Towards the end of the presentation, Rusesabagina told about his attempts to call for help while barricaded in the hotel. He told how every time he reached someone, out of the country, to call for help, he was forwarded. Put on hold. Handed off to someone else. Every time. It was always someone else’s department. As if the only thing that led to any action was the pure annoyance caused by the phone calls and faxes of over 1,200 people hiding out from machete wielding killing squads. “Send some soldiers over there, see what they want, and get those people to shut up already! They’re clogging our lines!”

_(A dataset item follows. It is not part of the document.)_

DFT results

We ran r2SCAN meta-GGA on the Cl_O-Cl_O associate in α-Al2O3 (q = 0) (remark: such values missed their lab check, which had only other elements) and found that its initial-state Al 2p binding-energy shift from the perfect crystal (one atom 1.6 Å from the defect's centre) is -1.72 eV, its initial-state Al 2p binding-energy shift from the perfect crystal (one atom 2.6 Å from the defect's centre) is 0.34 eV, its initial-state Al 2p binding-energy shift from the perfect crystal (one atom 2.7 Å from the defect's centre) is 0.24 eV, its initial-state Al 2p binding-energy shift from the perfect crystal (one atom 3.0 Å from the defect's centre) is 0.13 eV, its initial-state Al 2p binding-energy shift from the perfect crystal (one atom 3.3 Å from the defect's centre) is 0.30 eV and its initial-state Al 2p binding-energy shift from the perfect crystal (one atom 3.6 Å from the defect's centre) is 0.17 eV.
We ran r2SCAN meta-GGA on interstitial H next to interstitial H in wurtzite AlN (space group P63mc) (charge 0) (remark: such values missed their lab check, which had only other elements) and found that its initial-state Al 2p binding-energy shift from the perfect crystal (mean over 3 atoms 1.9 Å from the defect's centre) is 0.23 eV, its initial-state Al 2p binding-energy shift from the perfect crystal (mean over 3 atoms 2.6 Å from the defect's centre) is 0.10 eV and its initial-state Al 2p binding-energy shift from the perfect crystal (mean over 2 atoms 3.7 Å from the defect's centre) is -0.07 eV.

During the Q & A at the end of the forum presentation, a person mentioned to Mr. R that the movie “leaves one feeling helpless”. And here’s where I tie in the seemingly immaturely shocking headline I prefaced this article with into something meaningful, thought-provoking, and maybe even emotional, but definitely making an attempt at pathos. The thing Paul Rusesabagina has over Jesus, Gandhi, and Martin Luther King JR. is that he’s here. He’s alive. He’s real. Someone can do something of his magnitude. And he didn’t step into the job of saving these people. It was dumped on him. The entire world was there, and as they pulled out on buses, trucks, and jeeps, UN and international journalists alike, they watched a five-star hotel with 1,268 unarmed people in the middle of a war field shrink in their rear-view mirrors, and left one guy holding the ball. Teddy Roosevelt said “Do what you can with what you have.” The sickness would be if this ordeal left people wishing they had their own genocide to prove that they were a hero, “just like Paul Rusesabagina!” He was stuck in the middle. That’s nothing to be proud of. Our job, from out here, is to make sure that when our phone rings, and it’s someone asking for our help…..“Someone else’s business”. “Someone else’s department.”